|12 August 2010
Unlocking the mysteries of an ancient Welsh burial site
Archaeologists at the University of Chester have started an excavation to unlock the mysteries of an ancient and iconic Welsh burial site. Alongside fellow specialists from Bangor University, a team of experts from the History and Archaeology Department is excavating the mound at the famous ninth-century Pillar of Eliseg, near Valle Crucis Abbey, Llangollen.
The venture - named Project Eliseg - aims to establish whether the site dates back to the Bronze Age and will use modern archaeological methods to investigate the mound on which the pillar stands and its setting.
"We hope to find evidence of how the early medieval kingdom of Powys defined itself through its monuments.
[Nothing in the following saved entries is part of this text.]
Computed values

At the DFT (PBEsol) level, a mercury atom occupying a zinc lattice site in Zn$_2$Cd$_2$MgO$_5$ (space group I$\bar{4}$m2, #119) (1/10 substitution) shows an energy of substitution of 2.5 eV.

Crystal  Symmetry  Method  Average volume per atom [Å³/atom]
tetragonal YHf$_2$Rh$_3$  P4/mmm, #123  r2SCAN+SOC  18.3
YPdLi4  F-43m  r2SCAN  17.4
First-principles data

## PtSn<sub>4</sub> intermetallic (Ccce, No. 68), (001)-oriented surface, film 12.8 angstroms in thickness
DFT (PBEsol) results
work function φ: 4.31 eV
measured: PtSn4 (orthorhombic PtSn4, Ccce): work function 4.7 eV (film, (010) face, photoemission secondary electron cut-off)

## PtNi2, (001) film, about 12 Å thick ({110} on the underlying cubic axes), with Ru for the outermost Ni
DFT (r2SCAN) results
remark: doubtful
work function φ: 4.54 eV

Calculated properties

| formula | space group | functional | result |
|---|---|---|---|
| rhombohedral CaMnO3 | R-3 | r²SCAN+U | separation of the two highest valence bands in the VBM spin channel 0.23 eV |
| tetragonal Li2AcPuF8 | I-4 | r2SCAN meta-GGA | separation of the two highest valence bands in the VBM spin channel 0.32 eV |
| double perovskite Nd2MgIrO6 | - | r2SCAN meta-GGA | separation of the two highest valence bands in the VBM spin channel 0.00 eV |
| RbKF3 | Imma | r2SCAN meta-GGA | separation of the two highest valence bands in the VBM spin channel 0.12 eV; energy offset to the valence-band maximum of the other spin channel 0.00 eV |
| Tl2Ag2MnO6 | C2/m | r2SCAN meta-GGA | separation of the two highest valence bands in the VBM spin channel 0.08 eV |
| SrCu2(BO3)2 | I-42m | r2SCAN meta-GGA | separation of the two highest valence bands in the VBM spin channel 0.13 eV |
| cubic spinel CaFe2O4 | - | r²SCAN+U | separation of the two highest valence bands in the VBM spin channel 0.00 eV |
| orthorhombic MnPa2S6 | Pnnm | r²SCAN+rVV10 | separation of the two highest valence bands in the VBM spin channel 0.25 eV |
| rhombohedral Cs2CoU3O12 | R-3m | r²SCAN+U | separation of the two highest valence bands in the VBM spin channel 0.02 eV |
| monoclinic K2Cu3RuF12 | C2 | r2SCAN meta-GGA | separation of the two highest valence bands in the VBM spin channel 0.58 eV |
| hexagonal Ba5Ru2O9Br2 | P63/mmc | r2SCAN meta-GGA | separation of the two highest valence bands in the VBM spin channel 0.00 eV |
| triclinic Rb4Fe2S5 | P-1 | r²SCAN+rVV10 | separation of the two highest valence bands in the VBM spin channel 0.10 eV |
| hexagonal EuMnOS | P63mc | r2SCAN meta-GGA | separation of the two highest valence bands in the VBM spin channel 0.00 eV |
| SrIrTeO6 | P312 | r2SCAN meta-GGA | separation of the two highest valence bands in the VBM spin channel 0.19 eV |
| orthorhombic Rb2CuNiO4 | Fdd2 | r²SCAN+U | separation of the two highest valence bands in the VBM spin channel 0.00 eV |
| orthorhombic Gd3MoO7 | P212121 | r²SCAN+U | separation of the two highest valence bands in the VBM spin channel 0.00 eV |
| cubic Cs2PbNiCl6 | Fm-3m | r²SCAN+U+rVV10 | separation of the two highest valence bands in the VBM spin channel 0.37 eV |
| tetragonal BiCrWO6 | P42nm | r²SCAN+U | separation of the two highest valence bands in the VBM spin channel 0.00 eV |
| trigonal LiBaCeCl6 | P-31c | r²SCAN+U | separation of the two highest valence bands in the VBM spin channel 0.00 eV; energy offset to the valence-band maximum of the other spin channel 2.19 eV |
| orthorhombic Tl2MnBr3Cl | Immm | r²SCAN+U+rVV10 | separation of the two highest valence bands in the VBM spin channel 0.14 eV |
| monoclinic Ag3ZnF8 | Cm | r2SCAN meta-GGA | separation of the two highest valence bands in the VBM spin channel 0.10 eV |
| rhombohedral NiCo3Cr8S16 | R3m | r2SCAN meta-GGA | separation of the two highest valence bands in the VBM spin channel 0.00 eV |
| double perovskite Ba2LuRuO6 | - | r2SCAN meta-GGA | separation of the two highest valence bands in the VBM spin channel 0.23 eV |
| GdErO2Se | P3m1 | r2SCAN meta-GGA | separation of the two highest valence bands in the VBM spin channel 0.00 eV |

If the mound proves to be prehistoric in date, then the Pillar of Eliseg was situated to invoke the ancient history written upon it," Dr Howard Williams, one of the co-ordinators of the excavation, said. "Chester and Bangor students studying archaeology will be taking part in the excavation alongside local volunteers. As well as revealing important information about this exceptional monument, the project will provide archaeological training for the degree programmes of both universities," he added.
Professor Nancy Edwards, from Bangor University's School of History, Welsh History and Archaeology said: ""We are trying to date the barrow on which the pillar stands, and understand the broader archaeological context of the ninth-century pillar. The site, which is potentially of international significance, could date back to the Bronze Age."